Sunday, December 2, 2012

Why The CBF Was Right To Replace Menezes With Scolari

In the last two weeks, the soccer blogosphere has been rife with news of the firing of Mano Menezes, now former coach of the Brazilian national team, and the subsequent appointment of Luiz Felipe Scolari. Many were quick to criticize the CBF’s decision to fire Menezes just days after he won the Superclasico against arch-rival Argentina for the second year running. 2002 World Cup champion Ronaldo, 1970 World Cup champion Tostao and journalist Lucas Sposito all differentially criticized the CBF’s decision to fire Menezes, almost unilaterally from the position that the team had started to blossom and that, with 19 months to go before the World Cup, the timing was not right to prohibit Menezes from realizing his vision for the national team.  

Nevertheless, the CBF’s decision to fire Menezes and replace him with Scolari is, without any question, the correct choice for the Brazilian national team. On one hand, Mano’s contributions to the team are undeniable and significant. Few coaches in Brazil have Mano’s eye for new, promising players that can be transformed into world class superstars through powerful mentoring and experience in the national spotlight. It was Mano who vaulted Oscar to the position of international prominence in world football even though it deserves mention that Oscar had already drawn some attention by virtue of his hat-trick in the U-20 World Cup final. And it was Mano who insisted that the current squad be built around Neymar while gifting national team experience to the likes of Lucas Moura, Rafael, Dede, Fernandinho, Hulk and Leandro Castan. 

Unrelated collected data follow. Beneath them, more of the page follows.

DFT results

According to PBEsol on r2SCAN geometries, interstitial In in amorphous Ru50Ta50 (relaxed from the largest voids, mean over sites) (remark: the same calculation in r2SCAN missed its lab check; a learned potential made the glass; some hops don't start from their lowest state; single hops understate the barrier to diffusion) has a single-hop diffusion barrier, easiest hop of 1.66 eV.
According to DFT-HSE06, V_O near the a-Al2O3/a-In3GaZn2O8 interface (6.7 Å into the amorphous In3GaZn2O8 from interface 2) (remark: one site in one model; one charge is only metastable; the glass itself may hold the carrier; the defect moves or rebonds away from this site; a lower structure may be missing; this method missed its lab check) has a defect level (+2/0) above EV of a-In3GaZn2O8 of 2.86 eV.
At the dielectric-dependent range-separated hybrid r2SCAN level, Re on Mo's site beside an adatom of H in free-standing monolayer 2H-MoSe2 (remark: the same atoms are lower as another defect; such values missed their lab check) shows a (+/2+) thermodynamic transition level above the valence band edge of 0.34 eV, a (+/2+) thermodynamic transition level below the conduction band edge of 2.09 eV, an ε(+2/+1) vs. vacuum of -5.64 eV, a (0/+) thermodynamic transition level above the valence band edge of 0.82 eV, a (0/+) thermodynamic transition level below the conduction band edge of 1.62 eV and an ε(+1/0) vs. vacuum of -5.17 eV.
At the rev-vdW-DF2 level, MoF5 adsorbed on Mo/N-terminated β-Mo2N(001) (remark: this method missed its lab check) shows an Ead (negative = bound) of -5.48 eV and an E_form (ref. Mo(s), HF(g), H2(g)) of -6.10 eV.
According to HISS, N on O's site in amorphous InGaZnO4 of low density (5.24 g/cm³) (at an O site originally bonded to Zn at 1.99 Å, Zn at 2.00 Å, In at 2.05 Å, In at 2.16 Å) (remark: a learned potential made the glass; not checked against measurements, and a related check on crystals missed; one site in one model) has an energy of reaction of ½N2 with the oxygen vacancy of charge 0 to give a filled site of charge -1 (Fermi level at the bottom of the conduction band, negative if energetically favourable) of -0.03 eV and an energy of reaction of ½N2 with the oxygen vacancy of charge +2 to give a filled site of charge -1 (Fermi level at the bottom of the conduction band, negative if energetically favourable) of -1.37 eV.
According to PBEsol + transition-state theory with r2SCAN vibrations, Ru2Si (space group No. 62) (0.2 at.% excess Si) (remark: the same calculation in r2SCAN missed its lab check on diffusion in compounds; a lower path may exist) has a diffusion activation energy Q of Ru in the c direction at 300 °C (net atomic transport, not tracer) of 2.67 eV, a log₁₀ of the c-axis Ru diffusivity for net mass transport (not the tracer diffusivity) in cm²/s at 100 °C of -40.6, a log₁₀ of the c-axis Ru diffusivity for net mass transport (not the tracer diffusivity) in cm²/s at 300 °C of -27.9 and a log₁₀ of the c-axis Ru diffusivity for net mass transport (not the tracer diffusivity) in cm²/s at 400 °C of -24.5.
According to r2SCAN+rVV10, a substrate-free ZrO2 film with a thickness of 6 cation layers, cut parallel to the (101) plane of the polar Pca21 crystal (polar axis c, 1×2 cell, with 1 × (O²⁻ added on the positive face and O²⁻ taken off on the negative face) per 74 Å² cell) (remark: not checked against measurements) has a mean bond length of oxygen with 2 cation neighbours on the positively polarised face of 2.01 angstrom, an average q_Bader of O bound to 2 cations (P+ face) of -1.24 e, a mean bond length of oxygen with 3 cation neighbours on the positively polarised face of 2.15 angstrom and an average q_Bader of O bound to 3 cations (P+ face) of -1.32 e.
At the r2SCAN on r2SCAN+rVV10 geometries level, one Ne atom in organosilicate glass (SiCOH) with two methyl groups to three Si (modelled as Si27C18O45H54) (at one cell's lowest site, centred 3.18 Å from the nearest atom of the undisturbed glass, closest contact Ne to H 3.13 Å) (remark: not checked against measurements; the glass is a bond-switching model) shows a solution energy E_sol (gas-phase reference, negative = bound) of -0.06 eV.
At the a collision-limit estimate on PBE0-D3(BJ) level, the gas-phase reaction Cr(CO)5(PMe3) → Cr(CO)4(PMe3) + CO (remark: not checked against measurements) shows a log₁₀ of the upper-bound high-pressure-limit rate coefficient in s⁻¹ at 200 °C of -3.2, a log₁₀ of the upper-bound high-pressure-limit rate coefficient in s⁻¹ at 300 °C of 0.5 and a log₁₀ of the upper-bound high-pressure-limit rate coefficient in s⁻¹ at 400 °C of 3.1.
At the PBE0-D3(BJ) level, gaseous BH2I shows a B–H distance of 1.19 angstrom and a B–I distance of 2.10 angstrom.
At the harmonic transition-state theory on r2SCAN+rVV10//rev-vdW-DF2 level, the loss of one Br atom from adsorbed MoO2Br2 to the Mo(110) surface, leaving MoO2Br* and Br*, at a silicon precoverage of 10.7 atoms per nm² (1.12 nm² cell) (remark: the same calculation in rev-vdW-DF2 missed its lab check on clean surfaces' barriers; an adsorbed state may be short-lived; no saddle, as the path falls straight to the products; may be too fast, as any rise to the separated fragments isn't counted) shows a log10(k1/s⁻¹), forward step, T = 200 °C of 12.9, a log10(k1/s⁻¹), forward step, T = 300 °C of 12.8 and a log10(k1/s⁻¹), forward step, T = 400 °C of 12.8.
At the LDA on r2SCAN+rVV10 geometries level, a shorted metal-ferroelectric-metal structure of Pca2_1 Hf0.5Zr0.5O2(111) with Ru(0001) as top and bottom electrodes (6 cation planes thick, ordered alloy, hcp Ru strained to fit the film, abrupt single-domain model, polarization counted from cubic fluorite, with 1/2 H added for each outermost cation at its top interface, polarized toward the top interface) (remark: not checked against measurements) shows a Δ(E_CBM − EF) at the top interface relative to the stoichiometric termination of -0.09 eV.
At the ωB97X-D3(BJ) level, gaseous SO(OH)2⁻ (doublet, in loosely held pieces, anion of: sulfurous acid) shows a Hirshfeld charge q(S) of 0.04 e and a spin population (Hirshfeld) of the sulfur atom of 0.56.
According to r2SCAN on r2SCAN+rVV10 geometries, reacted EtSH (split into C2H5S (on Si) and H (on Si)) on unpassivated silicon (100) in the p(2×2) tilted-dimer structure (coverage 0.85 per nm²) (remark: other products may be lower) has an adsorption-induced vacuum level shift ΔE_vac (relative to the surface without adsorbate) of -0.34 eV.
At the DFT-r2SCAN level, the Σ17 (530)[001] symmetric tilt grain boundary in CsCl-type RuAl (remark: not checked against measurements; may depend on the cell's size) shows a separation energy of 3.64 J/m^2.
At the DFT-r2SCAN level, Cl on O's site next to N on O's site in α-Al2O3 (space group R-3c) (charge 0) (remark: such values missed their lab check, which had only other elements) shows a ΔEB(Al 2p) relative to the perfect crystal (initial state, mean of 2 atoms 1.6 Å from the defect centre) of -0.32 eV, an Al 2p XPS binding energy shift from the pristine host (initial-state approximation, one atom 2.3 Å away from the defect center) of -0.56 eV, an Al 2p XPS binding energy shift from the pristine host (initial-state approximation, one atom 2.5 Å away from the defect center) of 0.18 eV, an Al 2p XPS binding energy shift from the pristine host (initial-state approximation, one atom 3.0 Å away from the defect center) of -0.63 eV and an Al 2p XPS binding energy shift from the pristine host (initial-state approximation, one atom 3.2 Å away from the defect center) of 0.16 eV.
According to DFT-r2SCAN, Li replacing Ru at the I1 fault, (0001) plane, in Ru (space group No. 194) (remark: this method missed its lab check; the reference site may not be converged) has a Δγ per 1% of sites (dilute random solution estimate) of -13.0 mJ/m².
At the r2SCAN+rVV10 level, a C atom (bonded to 3 H and C; one of 4 alike) of intact adsorbed Hf(OEt)4 on (0001) face of beta-Si3N4 bearing 6.0 NH2 and 6.0 NH species per square nanometre (coverage 0.67 per nm²) shows a C–H bond length of 1.09 angstrom, a bonded C–C distance of 1.52 angstrom and a Δz above the uppermost heavy atom of the adsorbate-free surface of 3.6 angstrom.
At the RPBE//rev-vdW-DF2 level, SiF3N(CH3)2 adsorbed on Si-terminated C49-TiSi2(021) (axes a < c < b) (remark: the same calculation in rev-vdW-DF2 missed its lab check) shows an Ead (negative = bound) of 0.22 eV and a formation energy referenced to gas-phase CH4, NH3, SiH4, HF and H2 of -1.43 eV.
At the ωB97M-V with measured sublimation enthalpies and rev-vdW-DF2's formation energy of the solid level, the reaction Nb(N(CH3)2)5(g) + 2 SiCl4(g) + 3/2 H2(g) → NbSi2(s) + 5 HCN(g) + 5 CH4(g) + 8 HCl(g) (remark: this method missed its lab check) shows an enthalpy change of the reaction at 298 K of 8.74 eV.
At the transition-state theory on PBE0-D3(BJ) level, the gas-phase reaction SiBr4 + H2O → SiBr3(OH) + HBr (remark: not checked against measurements; the barrier from the reactants' complex may be much higher) shows a log10(k_obs/s⁻¹) under pseudo-first-order conditions, 100 Pa co-reactant, 200 °C of -5.4, a log10(k_obs/s⁻¹) under pseudo-first-order conditions, 100 Pa co-reactant, 300 °C of -3.9 and a log10(k_obs/s⁻¹) under pseudo-first-order conditions, 100 Pa co-reactant, 400 °C of -2.8.
At the binary-encounter-Bethe (BEB) theory on Hartree-Fock orbitals with an ωB97M-V threshold level, gaseous GeMe3(vinyl) (name: trimethyl(vinyl)germane) (remark: not checked against measurements) shows a Maxwellian electron-impact ionization rate coefficient at Te = 2 eV of 3.7e-16 m³/s, a Maxwellian electron-impact ionization rate coefficient at Te = 3 eV of 3.2e-15 m³/s, a Maxwellian electron-impact ionization rate coefficient at Te = 5 eV of 2.2e-14 m³/s and a Maxwellian electron-impact ionization rate coefficient at Te = 10 eV of 1.2e-13 m³/s.
According to r2SCAN+rVV10, the reaction C3H9OSi* + H* → C3H10OSi at a full inhibitor layer of chlorotrimethylsilane (bound by SiMe3Cl + H* → SiC3H9* + HCl; 2.5 per nm²) on amorphous HfO2 with 6.7 OH per nm² (1.19 nm² cell) (remark: one patch of a glass that a learned potential made) has a H–O separation at the saddle point for the bond that forms of 1.11 angstrom, a dTS(O–H) of the bond cleaved in the reaction of 1.35 angstrom, a dTS(O–Hf) of the bond cleaved in the reaction of 2.19 angstrom, a lower bound on the imaginary frequency of the transition state of 367 cm⁻¹ and a ZPE correction to the barrier of -0.09 eV.
According to ωB97M-V//ωB97X-D3(BJ), gaseous MoH2F⁺ (rearranged, cation of: fluorodihydridomolybdenum) has a lowest-energy spin multiplicity of 5.
According to r2SCAN+rVV10, O-deficient orthorhombic Pca2_1 Hf0.5Zr0.5O2 with uncompensated vacancies on 3.12% of the O sites (stress-free, one quasi-random Hf16Zr16O62 cell, uniform polarization reversal through the tetragonal structure) has a saddle-point volume per cation site of 33.47 Å3 and a computed energy gap (at the transition state) of 1.36 eV.
At the HSE06 ΔSCF on r2SCAN+rVV10 geometries level, a C atom (in C2H6NSi; bonded to 2 H, N and Si) of the adsorbed product of the step O-SiH(NMe2)2* → O-SiH(NMeCH2)* + HNMe2 (earlier: SiH(NMe2)3 binds at O-H and loses NMe2 as HNMe2) on amorphous SiO2 with a surface OH density of 4.1 nm⁻² (coverage 0.69 per nm²) (remark: not checked against measurements; one small patch, and a learned potential made the glass; the surface is metastable, as it has a lower form; the product may have lower forms) shows a C 1s core-level shift (CLS) referenced to C with 3 H and one N as bonded neighbors in the free tris(dimethylamino)silane (3DMAS) molecule of -0.24 eV.
At the rev-vdW-DF2 level, the reaction RuF5* + H* → RuF4* + HF* on Ru/Si-terminated CsCl-type RuSi(110) (remark: this method puts whole depositions too far uphill) shows a reaction energy with each species adsorbed separately of 0.10 eV.
At the PBEsol on r2SCAN geometries level, S on Te's site at the intrinsic stacking fault on (111) in ZnTe (space group F-43m) (charge 0) (remark: not checked against measurements) shows a segregation energy at the site closest to the fault plane (negative = bound) of 0.016 eV and a minimum segregation energy among sites near the fault, negative if attractive of 0.006 eV.
According to DFT-HSE06, the point defect Si_In in CuAu-I ordered In0.5Ga0.5As (an ordered alloy, in its lowest form at each charge) (remark: not checked against measurements) has a change in defect formation energy at -1.5% volumetric strain under hydrostatic deformation, charge state +1, Fermi level at the VBM of -83 meV, a change in defect formation energy at +1.5% volumetric strain under hydrostatic deformation, charge state +1, Fermi level at the VBM of 79 meV, a change in defect formation energy at -2% biaxial strain in the (001) plane for charge state +1, with the Fermi level at the VBM of -4 meV, a change in defect formation energy at +2% biaxial strain in the (001) plane for charge state +1, with the Fermi level at the VBM of 52 meV, a change in defect formation energy at -1% strain under uniaxial stress along [100] of the tetragonal cell for charge state +1, Fermi level at the VBM of 36 meV and a change in defect formation energy at +1% strain under uniaxial stress along [100] of the tetragonal cell for charge state +1, Fermi level at the VBM of 38 meV.
At the ωB97X-D3(BJ) level, gaseous ZrO(OH) (name: hydroxooxozirconium) shows a shortest centre–ligand Zr–O bond distance of 1.731 angstrom, a longest Zr(center)–O(ligand) distance of 1.940 angstrom and a ∠O–Zr–O of 110 degrees.
At the DFT-r2SCAN level, B dopant at the coincident-lattice interphase boundary between Ir(111) and body-centred cubic Ta(110) (one solute atom per 0.77 nm², matched at 6:5 surface cells, rotated by 19.5°, Ta strained by 0.8% and -1.3%) (remark: not checked against measurements; an idealized interface, with no sites tried inside the Ta; the conductor would break within itself first) shows an E_seg,FS (interstitial site in bulk Ir, solute on the Ir fracture surface, negative if favourable) of -1.35 eV.
At the ωB97M-V/SMD//B3LYP-D4 with no outer waters level, [Sb(OH)3](aq) + C4H6O6(aq) = [Sb(C4H4O6)(OH)(H2O)](aq) + H2O (ligand, in any protonation state: L-tartrate) (remark: not checked against measurements, and ωB97M-V/SMD's mean absolute error on binding constants is 8.1 log units) shows a common logarithm of the reaction equilibrium constant at 25 °C of 2.6 and a standard-state reaction Gibbs free energy (25 °C) of -15.1 kJ/mol.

Simulation summary

Within r2SCAN, Ru4Pt2NiAl7 (P4mm) (at 8 GPa) is found to have a ΔV/V_0 of -3.452 %.
Within r2SCAN, IrPd2NiSi4 (Pm) is found to have a density of states within about 0.4 eV of the Fermi energy of 0.248 states/eV per atom.
GaAlNP (Pmm2) was studied in PBEsol (remark: without LO-TO splitting), where its highest-frequency Γ mode without LO–TO splitting equals 573 cm^-1.
wurtzite LiBr (P63mc) (-1.5% uniaxial strain along [1-100]) was studied in B3PW91, where its computed electronic band gap equals 6.63 eV. Measurements on unstrained LiBr (NaCl structure, Fm-3m) find a band gap of 7.6 eV.
Ba2BiTaSe6 (Fm-3m) was studied in HSE06@PBE, where its computed direct band gap equals 1.437 eV.
Within PBEsol, PbAs2O6 (P-31m) is found to have an elastic modulus C33 of 149.2 GPa, an elastic modulus C44 of 45.99 GPa, a Poisson's ratio (Voigt–Reuss–Hill average) of 0.297, a longitudinal wave velocity of the polycrystalline aggregate of 5.564 km/s, a speed of sound (shear waves, polycrystal) of 2.991 km/s and a Debye temperature from elastic constants of 425.2 K.
zirconium germanate (I-4m2) (+4.5% biaxial strain in the (110) plane, other dimensions held) was studied in LDA, where its computed electronic band gap equals 2.50 eV.
ZnNi2O4 (Fd-3m) was studied in LDA, where its density of states within about 0.4 eV of the Fermi energy equals 0.615 states/eV per atom, its spin polarisation of the electronic states near the Fermi level equals 63.41 % and its largest on-site spin moment equals 0.693 μ_B.
ZrO2 (P42/nmc) (+0.8% uniaxial strain along [100]) was studied in PBEsol (remark: without LO-TO splitting), where its highest-frequency Γ mode without LO–TO splitting equals 640 cm^-1. In experiments on unstrained ZrO2 (tetragonal, P42/nmc), the highest zone-centre phonon is 648 cm⁻¹ (powder, Raman spectroscopy).
Within PET-OMAD-S+D3(BJ) (machine-learned potential), Zr3Ge3N8 (P-6) is found to have a cell volume per atom of 14.3 Å³/atom.
BST50 (Cm) (+5.4% shear strain between [100] and [010]) was studied in SCAN, where its computed direct band gap equals 3.054 eV. In the lab, BaSrTi2O6 (alloy, Pm-3m) shows a smallest direct gap of 3.96 eV (film, optical transmittance).
Within PBE, CuGaAsCl (I212121) is found to have a lowest zone-center optical phonon frequency (negative if imaginary) of -38.34 cm^-1.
First-principles data

| crystal | symmetry | case | method | result |
|---|---|---|---|---|
| hexagonal CaLiP | P6_3/mmc | - | PET-OMat-S (machine-learned potential) | volume 19.3 Å³ per atom |
| monoclinic mercury(I) sulfate (Hg2SO4) | P2/c | +1.2% biaxial strain parallel to (001) | rev-vdW-DF2 | computed band gap 1.77 eV |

[B2GP-PLYP-D3(BJ)//ωB97X-D3(BJ)] gas-phase dissociative ionization e⁻ + GeMe(OMe)3 → Ge(OMe)3 + CH3⁺ + 2 e⁻ (remark: not checked against measurements): Eth (thermochemical, 0 K) = 13.19 eV
[PBE0-D3(BJ)//ωB97X-D3(BJ)] dissociative electron capture by gaseous PbI2 to give PbI + I⁻ (remark: not checked against measurements): Eth (thermochemical, 0 K) = -0.61 eV
[optB88-vdW//rev-vdW-DF2] the reaction SiH2F* → SiH2* + F* on Si-terminated tetragonal MoSi2(112) (remark: the same calculation in rev-vdW-DF2 missed its lab check): activation energy from the adsorbed reactant = 0.74 eV
[PBE0-D3(BJ)//ωB97X-D3(BJ)] gas-phase dissociative ionization e⁻ + HfCpCl2 → HfCl2 + Cp⁺ + 2 e⁻ (remark: not checked against measurements): Eth (thermochemical, 0 K) = 12.93 eV
[HSE06-D3(BJ)//r²SCAN+rVV10] amorphous HfO2 with 6.7 OH/nm², (cyclopentadienyl)tris(dimethylamido)hafnium adsorbed on a full inhibitor layer of 3-hexyne (bound by hexyne + H* → C6H11*; 2.5 per nm²), less one molecule per cell,, 1.19 nm² cell (remark: not checked against measurements; one patch of a glass that a learned potential made): molecular adsorption energy (negative if bound) = -1.23 eV
[DLPNO-CCSD(T)/CBS//B3LYP-D4 plus ωB97M-V/SMD solvation] the aqueous cleavage of the Si-F bond of Si(OH)3-F by water (helped by HF), 3 further explicit waters, etchant at 1 mol/L, an alternative to the lowest path found, associative path (remark: this method missed its lab check): largest free energy barrier at 25 °C measured from the reactants or any preceding minimum = 94.8 kJ mol⁻¹
[harmonic transition-state theory on RPBE//rev-vdW-DF2] *CH3C(O)NC → *CH2C(O)NC + *H over Ru(10-15): log10 of the rate constant of the forward reaction in s⁻¹ at 200 °C = 7.4, log10 of the rate constant of the forward reaction in s⁻¹ at 300 °C = 8.2, log10 of the rate constant of the forward reaction in s⁻¹ at 400 °C = 8.9, 300 °C reverse rate constant per site at unit coverages, log10(k/s⁻¹) = 7.1
[DFT (PBEsol)] Si-substituted anatase TiO2 (1 Si on Ti sites per 8 formula units), (101) film at 0% biaxial strain, space group P-42m (remark: not checked against measurements): frequency of the lowest optical mode at Γ in the 24-atom cell without LO-TO splitting = 70 cm^-1, highest optical phonon frequency at q = 0 (24-atom cell, no non-analytical correction) = 827 cm^-1
[HISS] SiO2 on (001)-oriented Si, Si dangling bond (backed by three Si, a model of the Pb1 centre) near the interface, 0.6 Å into the Si from interface 2, total charge +1, reaction: Si-H → bare Si + H in a nearby bond (remark: one path at one site in one model; the same calculation in HSE06 missed its lab check): backward barrier = 0.82 eV
[HISS] wurtzite gallium nitride (P63mc, #186), Ir_i, net spin 0 μB at charge +3 and 1 μB at charge +2, in a metastable form at charge +2 (remark: one charge is never the lowest (negative U); this method missed its lab check): (3+/2+) triple donor level above the valence band = 2.02 eV, (3+/2+) triple donor level below the conduction band = 2.04 eV
[r2SCAN meta-GGA] amorphous InGaZnO4 (cooled at 270 K/ps), In atom (neighbours O at 2.06, 2.09, 2.11, 2.20 and 2.35 Å; nearest metal Ga at 2.92 Å; 2.33 Å from the defect) at an O vacancy (charge +1; the missing O was bonded to 2 In and 1 Ga; nearest metals Ga at 1.3 Å, In at 2.3 Å, In at 3.0 Å, Zn at 3.1 Å and Zn at 3.6 Å) (remark: not checked against measurements; a learned potential made the glass; it may ionize in a larger cell; this method's Ga and In couplings were 30 to 70% too small in two measured radicals; the isotropic part lacks core polarization; this form is never the stable one in HSE06): isotropic hyperfine constant A_iso of ¹¹⁵In = 363 MHz, A_min(¹¹⁵In) (hyperfine principal value of smallest magnitude) = 351 MHz, principal hyperfine parameter Aii of ¹¹⁵In (second largest in magnitude) = 352 MHz, principal hyperfine parameter Aii of ¹¹⁵In (largest in magnitude) = 388 MHz
[rev-vdW-DF2] *MoO2Cl → *MoO2 + *Cl over Mo(110) (remark: this method missed its lab check; the saddle is mainly another motion than the bond's breaking): activation energy from the adsorbed reactant = 0.22 eV
[ωB97M-V/C-PCM//B3LYP-D4 with no outer waters] formation of [Ru(C3H6NO3)(H2O)4]²⁺ and 2 H2O from [Ru(H2O)6]³⁺ and C3H6NO3⁻ in aqueous solution, ligand, in any protonation state: L-serinate (remark: the same calculation in ωB97M-V/SMD missed its lab check): log stability constant (log₁₀ K) at 25 °C = 40.7
[scalar-relativistic r²SCAN] technetium–platinum neutral-atom pair in isolation, lowest electronic state found, head-on collision, by centre-of-mass energy (remark: not checked against measurements): internuclear separation at closest approach for E = 300 eV = 0.961 Å, internuclear separation at closest approach for E = 1000 eV = 0.731 Å, internuclear separation at closest approach for E = 3000 eV = 0.536 Å
[ωB97X-D3(BJ)] gaseous Ir(SiH2Cl)(acac)Cl, acac: acetylacetonate: permanent dipole moment = 5.79 D
[r²SCAN+rVV10] tetragonal (P42/nmc) Hf0.5Zr0.5O2 with Al on 12.5% of the cation sites and compensating vacancies on 3.12% of the O sites, clamped to the polar phase's (111) plane at 0% biaxial strain, in its own lowest orientation, one quasi-random Hf14Zr14Al4O62 cell (remark: this method missed its lab check; the tetragonal cell is distorted, and is tetragonal only on average): mean static k value at fixed strain = 25.3, zero-frequency out-of-plane permittivity, strain-clamped, with the fourfold axis roughly 55° from the film normal = 22.4, smallest principal component of the clamped static dielectric tensor = 20.5, intermediate principal value of the clamped static dielectric tensor = 26.0, maximum principal static dielectric constant, strain-clamped = 29.4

But Mano’s cardinal weakness lay in his inability to get his team to conform to a game plan in the heat of the battle. Nowhere was this more evident than in his constant use of deceit to shuffle the starting lineup hours before a game, and surprise the opponent with a new player and formation. The most glaring example of this was in the 2012 Olympic final against Mexico, when Mano decided to leave Hulk out of the starting lineup in favor of Alex Sandro in an attacking midfield position. The move was intended to surprise Mexico, but instead, El Tri took advantage of the weakness on the right flank and scored their opening goal within seconds of kickoff. 

Similarly, in the recent friendly against Colombia, Mano opted for Thiago Neves as a substitute for the injured Hulk in an entirely incoherent substitution of a striker with a playmaker. The result emaciated the Brazilian attack, with the most threatening opportunities on goal resulting from Neymar going one on one against the Colombian defense. Mano’s repeated use of surprise in announcing starting lineups amounted to an admission of a weakness in terms of the team’s ability to execute its designated game plan.  Everyone knows how Spain plays, for example, but this doesn’t prevent them from winning.

Scolari, on the other hand, is a drill sergeant and an expert at getting teams to play according to a designated plan. We do not yet know what formation or team Scolari will use, though it is highly likely he will reinstate the role of the holding midfielder in the form of Lucas Leiva or someone analogous. Scolari’s appointment is also likely to reorient the squad back to Ronaldinho as opposed to Neymar, although it remains to be seen what the implications of Ronaldinho’s recall will be for Kaka. Regardless, Scolari will almost certainly instill a strong game plan into the national team that is likely to bring the team success in the short term, and aesthetic power and flamboyance only in the long term. Scolari and technical director Carlos Alberto Parreira will err on the side of caution when it comes to playing the beautiful game by focusing on winning first, and the beautiful game second. The current Brazilian national team is bursting with talent and experience in almost every position. What has been lacking so far is the determination and vision to get the players to play in a consistent way such that the team can grind out key victories and thereby organically acquire the confidence to play the attacking, fluid football that almost all Brazilian football fans want to see.